Text provided
= Beginning of Section =

Art promotion by the Bloomsbury Group: 1. How Roger Fry changed history

Roger Fry (1866–1934), Self-portrait (1928), oil on canvas, 45.7 x 37.1 cm, The Courtauld Gallery, London. Wikimedia Commons.

The history of art, as seen from 2015, is often capricious and very different from how it was seen at the time.

In 1910, midway between Cézanne’s death and the outbreak of war in Europe, a science graduate turned critic, painter, and art historian, organised an exhibition at the Grafton Galleries, London, entitled Manet and the Post-Impressionists. For many who attended, it was their first exposure to works by Cézanne, Gauguin, Matisse, and van Gogh, and even Manet may not have been too familiar.

Although slated by most critics, over 25,000 attended the exhibition, and it was followed by a second only two years later. These, and the much larger and broad-based Armory Show (the International Exhibition of Modern Art organised by the Association of American Painters and Sculptors) of New York in 1913, established the reputations and places in art history of Cézanne and others, at least in the English-speaking world.

At the same time, they sealed the fate – for much of the rest of the twentieth century, at least – of John Singer Sargent.

The two London Post-Impressionist exhibitions were part of a campaign which became Roger Fry‘s mission in life, ably supported by his notable friends in the Bloomsbury Group, a clique which continues to dominate several spheres in the world today. In addition to Fry and art critic Clive Bell, the group included E M Forster and Virginia Woolf, still popular novellists, Lytton Strachey, a popular biographer, and the economist John Maynard Keynes. Close friends, but outside the central clique, included T S Eliot, Katherine Mansfield, Vita Sackville-West, and at times extended to the likes of Aldous Huxley and Bertrand Russell.

Members of the Bloomsbury Group were decidely upper middle class; Clive Bell’s family made its fortune in coal mines in Wiltshire and South Wales, for example. Most of the men were educated at Cambridge University, and several had first met there as members of an exclusive society (fraternity), the Apostles.

= End of Section =

What you are asked to do
Using the article on Roger Fry and the Bloomsbury Group, answer these questions briefly.
1. At which London galleries was the 1910 exhibition Manet and the Post-Impressionists held?
2. In what year did the Armory Show take place in New York?
3. What was the name of the exclusive society at Cambridge University in which several of the men first met?

Listed records

= Beginning of Section =

Calculated properties

Crystal	Symmetry	Functional	Result
monoclinic CsRbCu₂Se₂	P2₁/m	r²SCAN+rVV10	electric field gradient (EFG) Vzz at cesium nuclei 6.44 ×10²¹ V/m²; asymmetry parameter η of the Cs EFG tensor 0.65; magnitude of the Cs quadrupole coupling constant 0.534 MHz; highest nuclear quadrupole resonance frequency of cesium 0.109 MHz; electric field gradient (EFG) Vzz at rubidium nuclei 3.11 ×10²¹ V/m²; asymmetry parameter η of the Rb EFG tensor 0.07
tetragonal V₄CoRh₄	I4/mmm	DFT (r2SCAN)	electric field gradient (EFG) Vzz at vanadium nuclei -0.70 ×10²¹ V/m²; asymmetry parameter η of the V EFG tensor 0.08; magnitude of the V quadrupole coupling constant 0.877 MHz; highest nuclear quadrupole resonance frequency of vanadium 0.188 MHz; electric field gradient (EFG) Vzz at cobalt nuclei -3.65 ×10²¹ V/m²; asymmetry parameter η of the Co EFG tensor 0.00
tetragonal BaZnIn₃	I4mm	DFT (r2SCAN)	electric field gradient (EFG) Vzz at barium nuclei 3.75 ×10²¹ V/m²; asymmetry parameter η of the Ba EFG tensor 0.00; magnitude of the Ba quadrupole coupling constant 21.4 MHz; highest nuclear quadrupole resonance frequency of barium 10.7 MHz; electric field gradient (EFG) Vzz at zinc nuclei -1.19 ×10²¹ V/m²; asymmetry parameter η of the Zn EFG tensor 0.00
cubic ScCo₅	F4̄3m	DFT (r2SCAN)	electric field gradient (EFG) Vzz at scandium nuclei 0.00 ×10²¹ V/m²
hexagonal Ba₂AgZnSn₂	P6̄m2	DFT (r2SCAN)	electric field gradient (EFG) Vzz at barium nuclei -3.09 ×10²¹ V/m²; asymmetry parameter η of the Ba EFG tensor 0.00; magnitude of the Ba quadrupole coupling constant 17.6 MHz; highest nuclear quadrupole resonance frequency of barium 8.81 MHz; electric field gradient (EFG) Vzz at silver nuclei 10.9 ×10²¹ V/m²; asymmetry parameter η of the Ag EFG tensor 0.00
tetragonal RbPaSe₂S	P4/mmm	r²SCAN+rVV10	electric field gradient (EFG) Vzz at selenium nuclei -1.89 ×10²¹ V/m²; asymmetry parameter η of the Se EFG tensor 0.53; electric field gradient (EFG) Vzz at sulfur nuclei -1.35 ×10²¹ V/m²; asymmetry parameter η of the S EFG tensor 0.00; magnitude of the S quadrupole coupling constant 2.27 MHz; highest nuclear quadrupole resonance frequency of sulfur 1.14 MHz
Y3RuIn3Ge2	P-62m	DFT (r2SCAN)	electric field gradient (EFG) Vzz at indium nuclei -18.9 ×10²¹ V/m²; asymmetry parameter η of the In EFG tensor 0.32; magnitude of the In quadrupole coupling constant 353 MHz; highest nuclear quadrupole resonance frequency of indium 58.4 MHz; electric field gradient (EFG) Vzz at germanium nuclei -7.76 ×10²¹ V/m²; asymmetry parameter η of the Ge EFG tensor 0.00
monoclinic MgMnCrS₄	C2/c	DFT (r2SCAN)	electric field gradient (EFG) Vzz at magnesium nuclei 0.28 ×10²¹ V/m²; asymmetry parameter η of the Mg EFG tensor 0.66; magnitude of the Mg quadrupole coupling constant 1.34 MHz; highest nuclear quadrupole resonance frequency of magnesium 0.375 MHz; electric field gradient (EFG) Vzz at manganese nuclei -1.52 ×10²¹ V/m²; asymmetry parameter η of the Mn EFG tensor 0.32
cubic La₆Mg₂₃Ru	Fm3̄m	DFT (r2SCAN)	electric field gradient (EFG) Vzz at lanthanum nuclei 6.49 ×10²¹ V/m²; asymmetry parameter η of the La EFG tensor 0.00; magnitude of the La quadrupole coupling constant 32.3 MHz; highest nuclear quadrupole resonance frequency of lanthanum 6.93 MHz; electric field gradient (EFG) Vzz at ruthenium nuclei 0.00 ×10²¹ V/m²
InPS4	C2221	r²SCAN+rVV10	electric field gradient (EFG) Vzz at indium nuclei -11.5 ×10²¹ V/m²; asymmetry parameter η of the In EFG tensor 0.49; magnitude of the In quadrupole coupling constant 214 MHz; highest nuclear quadrupole resonance frequency of indium 34.9 MHz; electric field gradient (EFG) Vzz at phosphorus nuclei -0.50 ×10²¹ V/m²; asymmetry parameter η of the P EFG tensor 0.50
tetragonal Ni₅Zn₂Sn	I4/mmm	DFT (r2SCAN)	electric field gradient (EFG) Vzz at zinc nuclei -0.71 ×10²¹ V/m²; asymmetry parameter η of the Zn EFG tensor 0.00; magnitude of the Zn quadrupole coupling constant 2.11 MHz; highest nuclear quadrupole resonance frequency of zinc 0.632 MHz; electric field gradient (EFG) Vzz at tin nuclei -0.34 ×10²¹ V/m²; asymmetry parameter η of the Sn EFG tensor 0.00
monoclinic Sr₂CeBiO₆	P2₁/c	DFT (r2SCAN)	electric field gradient (EFG) Vzz at strontium nuclei -5.51 ×10²¹ V/m²; asymmetry parameter η of the Sr EFG tensor 0.32; magnitude of the Sr quadrupole coupling constant 40.6 MHz; highest nuclear quadrupole resonance frequency of strontium 6.72 MHz; electric field gradient (EFG) Vzz at bismuth nuclei 4.31 ×10²¹ V/m²; asymmetry parameter η of the Bi EFG tensor 0.81
monoclinic C₅H₅Br₃GaN	P2₁/c	r²SCAN+rVV10	electric field gradient (EFG) Vzz at nitrogen nuclei -3.48 ×10²¹ V/m²; asymmetry parameter η of the N EFG tensor 0.35; magnitude of the N quadrupole coupling constant 1.72 MHz; highest nuclear quadrupole resonance frequency of nitrogen 1.44 MHz; electric field gradient (EFG) Vzz at gallium nuclei 0.73 ×10²¹ V/m²; asymmetry parameter η of the Ga EFG tensor 0.34
monoclinic BaUO₂(PO₄)F	P2₁/c	DFT (r2SCAN)	electric field gradient (EFG) Vzz at phosphorus nuclei -2.10 ×10²¹ V/m²; asymmetry parameter η of the P EFG tensor 0.12; electric field gradient (EFG) Vzz at fluorine nuclei 5.57 ×10²¹ V/m²; asymmetry parameter η of the F EFG tensor 0.68
monoclinic Li₄MnSiO₆	C2	r²SCAN+U	electric field gradient (EFG) Vzz at manganese nuclei 1.30 ×10²¹ V/m²; asymmetry parameter η of the Mn EFG tensor 0.01; magnitude of the Mn quadrupole coupling constant 10.4 MHz; highest nuclear quadrupole resonance frequency of manganese 3.12 MHz; electric field gradient (EFG) Vzz at silicon nuclei -0.34 ×10²¹ V/m²; asymmetry parameter η of the Si EFG tensor 0.52
SrSn	Cmcm	DFT (r2SCAN)	electric field gradient (EFG) Vzz at strontium nuclei -1.69 ×10²¹ V/m²; asymmetry parameter η of the Sr EFG tensor 0.22; magnitude of the Sr quadrupole coupling constant 12.4 MHz; highest nuclear quadrupole resonance frequency of strontium 2.06 MHz; electric field gradient (EFG) Vzz at tin nuclei -19.4 ×10²¹ V/m²; asymmetry parameter η of the Sn EFG tensor 0.53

= End of Section =

Written solution
1. The Grafton Galleries.
2. 1913.
3. The Apostles.